The b43 driver for the Broadcom 4331 chipset needs proprietary firmware in order to work. This is not included in Fedora (and many other distros) because it isn't open source. The process described at the link extracts the firmware from Broadcom's proprietary Windows driver using the fwcutter tool. Then you reload the b43 driver into the kernel using modprobe.
I used GNOME 3 on Fedora 19 on a different machine and it was okay. It was usable, but I prefer GNOME 2's interface and lower resource usage. Unity was pretty bad when I was using it in Ubuntu 13.10 and 12.04. It was bloated and crashed repeatedly. Now, KDE is pretty bloated too if you look at it from a resource usage perspective, but it's the one desktop environment where I can tolerate the bloat because it has tremendous configurability and looks great.

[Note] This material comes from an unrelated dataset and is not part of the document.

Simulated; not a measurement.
{"formula": "NbS3", "space_group": "P2_1/m", "property": "Bader charges", "method": {"name": "r²SCAN+rVV10, with Bader's analysis of the density", "program": "our DFT code", "known_error": "In our tests on over 100 crystals, our DFT code's and VASP's mean charges of an element differed by 0.01 e in the median, and by about 0.3 e at most, in perchlorates, where our DFT code's match a calculation with all the electrons."}, "notes": ["Sites are numbered by element in the order of the structure's list, and are given only where an element's atoms differ by 0.05 e or more.", "A Bader charge is not an oxidation state: in a salt it's usually smaller, and in an alloy it also counts how the atoms share the space.", "Our own script averages the atoms' charges, and gives any maximum of the density on a bond between two like atoms of a non-metal or metalloid to those atoms.", "Electrons between the atoms, as in an electride, count as an atom's unless the density has a maximum there.", "The remaining notes are on the crystal's structure and ground state.", "A crystal with this formula and space group has been made, but this one began from another, predicted structure, and needn't have the same arrangement of atoms."], "structure": {"cell": {"a": 4.901, "b": 3.35, "c": 8.937, "beta": 97.89}, "sites": [["Nb", "2e", 0.2085, 0.25, 0.3354], ["S", "2e", 0.0709, 0.25, 0.8287], ["S", "2e", 0.5957, 0.25, 0.8299], ["S", "2e", 0.7378, 0.25, 0.451]], "relaxed_in": "r²SCAN+rVV10", "starting_structure": "a calculated one from the Alexandria database"}, "values": {"mean_charges_e": {"Nb": 1.9, "S": -0.63}, "charges_of_unlike_sites_e": {"S1": -0.49, "S2": -0.5, "S3": -0.91}, "mean_basin_volumes_Å3": {"Nb": 11.6, "S": 20.4}}, "ground_state": {"method": "r²SCAN+rVV10", "program": "our DFT code", "energy_above_hull_meV_per_atom": 49, "magnetic_order": "none"}, "notes_on_the_results": {"notes": ["The remaining notes are on the crystal's structure and ground state.", "The crystal lies 49 meV per atom above another structure of this formula, one from the Materials Project in space group P2_1/m too but with its atoms arranged differently."]}, "run_times": {"this_property": ["Our DFT code, r²SCAN+rVV10 single point with Bader charges (8 atoms, 648 k-points): 8 s on 16 vCPUs (AMD EPYC)."]}}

The Arch instructions could be better written IMHO. It's okay as long as nothing unexpected happens, but you really have to know what you're doing if it doesn't go according to the guide. It also doesn't account for using full disk encryption, which has different requirements, mainly with regards to partitioning and setting encrypt hooks in mkinitcpio. However, once you get Arch working, it is fantastic.
edit: I should add that Arch requires the same Broadcom firmware extraction method that Fedora does for the BCM4331 and other chipsets. This could make for a difficult install if you don't have an ethernet port, since the wireless won't work.